I'm compiling the following code:

#include <stdlib.h>
#include <string.h>
int main(int argc, char **argv)
{
    unsigned int i=atoi(argv[1]);
    unsigned int n=atoi(argv[2]);
    unsigned int r=0;
    unsigned int iter=0;

    while(i<n)
    {
        iter++;
        if (r>0) { i=0; r--; }
        else     { i++;      }
    }
    return iter;
}

with

$ clang -O3 -c -emit-llvm file.c -o file.bc
$ llvm-dis file.bc -o file.ll

And when I inspect the resulting *.ll file I'm pleasantly surprised, because the entire code shrinks down to:

; Function Attrs: nounwind uwtable
define dso_local i32 @main(i32 %argc, i8** nocapture readonly %argv) local_unnamed_addr #0 {
entry:
  %arrayidx = getelementptr inbounds i8*, i8** %argv, i64 1
  %0 = load i8*, i8** %arrayidx, align 8, !tbaa !2
  %call.i = tail call i64 @strtol(i8* nocapture nonnull %0, i8** null, i32 10) #2
  %conv.i = trunc i64 %call.i to i32
  %arrayidx1 = getelementptr inbounds i8*, i8** %argv, i64 2
  %1 = load i8*, i8** %arrayidx1, align 8, !tbaa !2
  %call.i12 = tail call i64 @strtol(i8* nocapture nonnull %1, i8** null, i32 10) #2
  %conv.i13 = trunc i64 %call.i12 to i32
  %2 = icmp ugt i32 %conv.i13, %conv.i
  %3 = select i1 %2, i32 %conv.i13, i32 %conv.i
  %4 = sub i32 %3, %conv.i
  ret i32 %4
}

Which essentially means: return (n>i)?(n-i):0 Is there anyway I can translate optimized bitcode back to C source?

OrenIshShalom
  • 5,974
  • 9
  • 37
  • 87
  • https://stackoverflow.com/a/29183452/5218277 – Alex Lop.
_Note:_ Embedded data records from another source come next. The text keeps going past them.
ML estimates for real and hypothetical materials:

compound & space group & system & functional & remark & result \\
\hline
AuPSb & Pca2$_1$, No. 29 & - & ML-HSE06 & - & ΔE$_f$ -0.03 eV atom⁻¹ \\
Ca$_4$MgO$_5$ & R$\bar{3}$m, No. 166 & V$_\text{O}$ & ML-HSE06 & further charges may be stable & donor level (+1/0) above E$_v$ 3.91 eV \\
Zn$_{0.8}$Zr$_{0.2}$O$_{1.2}$/4H-SiC & - & - & ML-r2SCAN with hybrid band edges & a learned potential made the glass; this method failed a lab check & CBM of Zn$_{0.8}$Zr$_{0.2}$O$_{1.2}$ relative to 4H-SiC -1.26 eV \\
film of largely disordered Ca$_3$Ba on Al$_2$O$_3$, with 2 O/nm² at the interface & - & - & ML-r2SCAN & a learned potential made the glass; this method failed a lab check & effective work function (EWF) 3.11 eV \\
RbScGeSe$_3$ & P2$_1$/m, No. 11 & - & ML-r2SCAN+rVV10 & - & m$_h$ 0.96 m_e \\
Mg$_{12}$Zr$_4$VGa$_3$Ni$_6$ & Pmmm, No. 47 & - & ML-r2SCAN & - & estimated band gap 0.00 eV \\
MnSiSnGeS6 & R3m & - & ML-r2SCAN & - & bulk modulus B 38.4 GPa \\
Ti$_{0.7}$Hf$_{0.3}$O$_{1.71}$P$_{0.19}$/InGaP$_2$ & - & - & ML-r2SCAN with hybrid band edges & a learned potential made the glass; this method failed a lab check & CBM of Ti$_{0.7}$Hf$_{0.3}$O$_{1.71}$P$_{0.19}$ relative to InGaP$_2$ 1.04 eV \\
CaV$_6$Ni$_2$ & P4/mmm, No. 123 & - & ML-r2SCAN & - & ΔE$_f$ -0.01 eV atom⁻¹ \\
Nb$_2$Mn & I4/mmm, No. 139 & - & ML-r2SCAN & - & bulk modulus B 206 GPa \\
Sr$_{0.5}$Pb$_{0.5}$Zr$_{0.75}$Hf$_{0.25}$O$_3$/BiLuO$_3$ interface grown on SrSnO$_3$(001) & - & - & an ML model of a dielectric-dependent hybrid + SOC & this method failed a lab check & VBM of Sr$_{0.5}$Pb$_{0.5}$Zr$_{0.75}$Hf$_{0.25}$O$_3$ relative to BiLuO$_3$ -0.21 eV \\
K$_2$S$_3$ & Cmc2$_1$, No. 36 & (100) surface plane, from the bulk band edges & ML-r2SCAN+rVV10 & - & valence band maximum below the vacuum level 4.86 eV \\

May 20 '20 at 10:48
  • Why were you surprised? `iter` is never used and identical to `i` so `iter` is compiled out, `r > 0` is always `false`, so the whole `if (r>0) { i=0; r--; }` is compiled out. Thus you are left with `i=0; while (i < n) i++; return i;` which is `return (n>i)?(n-i):0` – Alex Lop. May 20 '20 at 10:53
  • @AlexLop. the entire loop was cancelled. – OrenIshShalom May 20 '20 at 10:57
  • Yes, sometimes the compilers do a great job. Your loop actually said, let's start incrementing `i` by 1 each loop iteration until it equals `n` ==> `n-i` – Alex Lop. May 20 '20 at 11:02
  • I don't know if there's a tool that can decompile .ll files, but you could try using [Ghidra](https://ghidra-sre.org/) and decompile the final binary instead. If you haven't stripped the symbols, the output should be quite readable. – Felix G May 20 '20 at 11:19
  • @FelixG the link is broken, and google-ing it didn't help. It looks like access to source codeis blocked or something. – OrenIshShalom May 20 '20 at 13:18
  • @OrenIshShalom that's strange, the link works perfectly fine for me. Maybe it's blocked in your country, because it's a reverse engineering tool? If you have access to GitHub you can try the [Ghidra repository](https://github.com/NationalSecurityAgency/ghidra) instead. – Felix G May 20 '20 at 13:44

1 Answers1

1

You can try llvm-cbe. Maybe it will be suitable for you.

Anyway, llvm-cbe was removed from llvm upstream, due it was not working good as I know :D

Maybe retdec is usable somehow, due it is based on llvm, but not sure.